According to the post about Buddha Ma Vi School, how many boarders live in the school's 4 hostels?

======== TEXT BLOCK

Wednesday 20 December 2017

Buddha Ma Vi School

Namaste,

Perched on the hillside at the edge of the village of Phillim, Buddha Ma Vi Secondary School is the most northerly secondary school in the Manuslu area of Nepal.  Many students at the school have to stay in the hostels there, as their homes are too far away for them to be day pupils. There are 170 boarders living in 4 hostels. The homes of some of these students are two or three days walk away from the school, high in the mountains, and so they only go home for holidays.


Pupils from the village walking into school.


There are over 400 students in total attending the school, aged from three or four in the ECD class (Early Child Development) through to 47 students aged 16 who will take Secondary Education Exam in the spring. Last year the school had impressive results with 100% pass for this government exam. These students were all able to continue their education at colleges in Gorkha, Pokhara or Kathmandu, but as this is very expensive, most students needed scholarships from outside sources.



Morning assembly before lessons start.

One of the girls hostels.
About 35 girls and 2 teachers live in this one.
Many of the teachers at the school have homes several days walk down the valley, in Gorkha or even Kathmandu. They live up in Phillim during term time, only going home for holidays. In Phillim they live at the school along with the boarding students.  This means that the teachers are always with the students; they work, eat and sleep alongside them, with no time of their own.




The school buildings were designed and built by a Japanese charity in 2008, and since the earthquake of 2015, this Japanese NGO has carried out repairs and rebuilding to damaged classrooms and hostels. There is still the girls toilet block, another student hostel and the teachers hostel to rebuild this year.
Students have slept in this corrugated iron shed since
the earthquake in April 2015.
Three male teachers still sleep in this tent.

The roof and part of the wall is missing on the girls toilet block

Some male teachers are still sleeping in a tarpaulin emergency tent, and the female teachers have to share the girls hostel. Some students are sleeping in temporary corrugated iron sheds.

================
======== RECORDED DATA

DFT results

At the r2SCAN+rVV10 level, the reaction O-H* + MoCl5 → O-MoCl4* + HCl at a full inhibitor layer of (tert-butyl)(dimethylamino)dimethylsilane (bound by SiMe2(tBu)(NMe2) + H* → SiC6H15* + C2H7N; 2.1 per nm²), less one molecule per cell, on amorphous SiO$_2$ film surface with an areal OH density of 4.1/nm² (in-plane cell area 1.45 nm²) (remark: one patch of a glass that a learned potential made; the slab has a lower form) shows an interatomic distance between the reacting hydrogen and chlorine atoms at the transition state of 1.48 Å, an interatomic distance between the reacting molybdenum and oxygen atoms at the transition state of 2.01 Å, an interatomic distance between the reacting oxygen and hydrogen atoms at the transition state of 1.32 Å and an interatomic distance between the reacting molybdenum and chlorine atoms at the transition state of 2.61 Å.

At the r2SCAN+rVV10//rev-vdW-DF2 level, the elementary step CH$_2$NH$_2$* → CH$_2$NH* + H* on the N-terminated (10$\bar{1}$1) surface of ε-phase TaN (remark: not checked against measurements) shows a reaction energy E$_{rxn}$, non-interacting separate adsorbates of -1.38 eV.

At the RPBE//rev-vdW-DF2 level, *TiHCl → *TiH + *Cl on the N/Ti-terminated TiN(100) facet (remark: this method puts whole depositions too far uphill) shows a reaction energy E$_{rxn}$, non-interacting separate adsorbates of 1.43 eV.

At the r2SCAN+rVV10 level, the reaction 1/2 F2(g) → F(surface) on clean Mo(100) surface after uptake of 10.1 F atoms/nm² (0.79 nm² slab cell) (remark: this method missed its lab check; r2SCAN+rVV10's magnetism here may be an artefact) shows a mean energy of reaction for building up this coverage from zero of -4.55 eV and a mean differential reaction energy over the coverage step from 7.6 per nm² to this coverage of -4.40 eV.

At the ωB97X-D3(BJ) level, gaseous Ru(C2H4)(CO)⁻ (doublet, anion of: carbonyl(ethylene)ruthenium) shows a zero-point energy E$_{ZP}$ of 1.618 eV.

At the transition-state theory on rev-vdW-DF2//r2SCAN+rVV10 level, the reaction Ru(tmm)(CO)3 → Ru(tmm)(CO)2* + CO* (Ru(tmm)(CO)3 = tricarbonyl(trimethylenemethane)ruthenium) at a full inhibitor layer of aniline (bound by aniline → C6H6N* + ½ H2; 5.4 per nm²) on bare copper(111) (at a gas pressure of 10 Pa, in a 1.48 nm² simulation cell) (remark: not checked against measurements; a higher saddle may lie on the way; a surface atom is drawn up, over an unknown barrier; an unconfirmed saddle; with estimated vibrations) shows an Arrhenius parameter E$_a$ for the rate constant from the adsorbed state at 250 °C of 2.13 eV, a decadic logarithm of the rate coefficient in s⁻¹ for reaction out of the adsorbed state at 250 °C of -7.4, a common logarithm of the rate coefficient for the reverse process (per second) at 250 °C of 10.7 and a log10 of the site-normalised forward rate (s⁻¹) at 250 °C, reverse step neglected of -19.0.

According to RPBE//r2SCAN+rVV10, a neutral Be atom on In's site in clean InP(001)-2×4 with mixed dimers (2.77 nm² cell) (remark: r2SCAN+rVV10 missed its lab check) has a total-energy difference E$_{surface}$ layer − E$_{6th}$ layer of 0.67 eV, a segregation energy from the sixth atomic layer to the second atomic layer (a fourfold site next to two cations) (negative if favourable) of 0.08 eV, a segregation energy from the sixth atomic layer to the second atomic layer (a threefold site next to one cation) (negative if favourable) of -0.05 eV and a ΔE(6→4), negative when favorable of -0.15 eV.

According to optB88-vdW//rev-vdW-DF2, the reaction TiCpCl3(g) + 4 Al(CH3)3(g) + 13/2 H2(g) → Al3Ti(s) + AlCl3(g) + CpH(g) + 12 CH4(g) (remark: this method missed its lab check, putting depositions too far uphill) has an electronic energy change of the reaction, ΔE of -7.11 eV, a ΔG at 200 °C with each gas at 1 bar of -6.47 eV, a ΔG at 300 °C with each gas at 1 bar of -6.55 eV and a ΔG at 400 °C with each gas at 1 bar of -6.58 eV.

At the rev-vdW-DF2 level, CCHCCHCO on Rh(111) shows a d$_{min}$(C–Rh), adsorbate C to surface Rh of 1.94 Å, a d$_{min}$(O–Rh), adsorbate O to surface Rh of 2.13 Å, a length of the longest C-C bond within the adsorbed species of 1.45 Å, a d(C–H) in the adsorbate of 1.10 Å and a d(C–O) in the adsorbate of 1.29 Å.

According to r2SCAN+rVV10, Mg-doped wurtzite ZnO with Mg on 25% of cation sites, confined to alternate (0001) planes (Zn$_{36}$Mg$_{12}$O$_{48}$ supercell, zero stress, monodomain) (remark: not checked against measurements) has a stiffness tensor element c$_{11}$ of 209 GPa, a stiffness tensor element c$_{12}$ of 127 GPa, a stiffness tensor element c$_{13}$ of 112 GPa, a stiffness tensor element c$_{33}$ of 204 GPa and a stiffness tensor element c$_{44}$ of 41 GPa.

According to DFT (r2SCAN), Si at the coincidence interface of Rh(111) with Ta-terminated WC-type TaN(0001) (one solute atom per 1.00 nm², matched at 16:13 surface cells, rotated by 13.9°, TaN strained by 1.5% and 1.5%) (remark: this method missed its lab check; an idealized interface, with no sites tried inside the TaN; the host has moments that may be an artifact; the conductor would break within itself first) has a Rice-Wang strengthening energy per solute atom (positive = strengthening, negative = embrittling), solute remaining on the Rh surface of -0.62 eV and a change in work of separation per unit area (solute on the Rh fracture surface) of -0.10 J/m2.

At the scalar-relativistic r2SCAN level, a single gas-phase pair of neutral Cr and Os atoms (lowest-energy spin-unrestricted solution found) shows a difference between the numbers of majority- and minority-spin electrons at 0.3 Å of 4, a difference between the numbers of majority- and minority-spin electrons at 0.35 Å of 4, a difference between the numbers of majority- and minority-spin electrons at 0.4 Å of 0.00, a difference between the numbers of majority- and minority-spin electrons at 0.45 Å of 2, a difference between the numbers of majority- and minority-spin electrons at 0.5 Å of 4 and a difference between the numbers of majority- and minority-spin electrons at 0.6 Å of 4.

According to LAK on r2SCAN geometries, an O atom (bonded to 2 Ga and 1 Zn at 1.87 to 1.94 Å) in amorphous In-Ga-Zn-O (In:Ga:Zn = 1:3:2) (undefected host, quenched structure no. 2) (remark: such values missed their lab check; a learned potential made the glass) has a ¹⁷O C_Q of 4.94 MHz.

At the scalar-relativistic r2SCAN level, an isolated pair of neutral C and Zr atoms (lowest electronic state found, classical scattering by the repulsive part of the potential, C striking Zr at rest, by laboratory energy) (remark: not checked against measurements) shows an elastic stopping cross section at 113 eV of 57.1 eV Å², an elastic stopping cross section at 339 eV of 101 eV Å², an elastic stopping cross section at 1132 eV of 155 eV Å² and an elastic stopping cross section at 3395 eV of 202 eV Å².

According to optB88-vdW//r2SCAN+rVV10, the reaction O-H* + HfCl4 → O-HfCl3* + HCl at a full inhibitor layer of trimethoxy(propyl)silane (bound by Si(nPr)(OMe)3 + H* → SiC5H13O2* + CH4O; 2.3 per nm²) on hydroxylated monoclinic ZrO$_2$ ($\bar{1}$11) surface with a bridging OH density of 4.5 nm⁻² (in-plane cell area 1.33 nm²) (remark: not checked against measurements; other bonds change too) has a TS energy relative to separated reactants of 0.70 eV, an activation barrier from the adsorbed state of 1.15 eV, a change in transition-state energy due to the inhibitor (inhibited − uninhibited, most favorable site on each) of 2.81 eV, a reaction energy with the products still adsorbed, referenced to the separated reactants of 0.71 eV and a ΔE, separated reactants → separated products of -0.01 eV.

According to PBEsol + dilute-defect thermodynamics with r2SCAN vibrations, a Co monovacancy in CoSi (P2$_1$3) (remark: the same calculation in r2SCAN missed its lab check on diffusion in compounds; the vibrations' electronic state is unsure) has a log10 of the equilibrium defect concentration per lattice site at 400 °C in the stoichiometric crystal of -9.5, a log₁₀ of the thermal-equilibrium defect concentration per lattice site at 400 °C for an 0.2 at.% Co excess of -13.1 and a log₁₀ of the thermal-equilibrium defect concentration per lattice site at 400 °C for an 0.2 at.% Si excess of -2.4.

================

--- RESPONSE FOR THIS EXERCISE ---
170 boarders.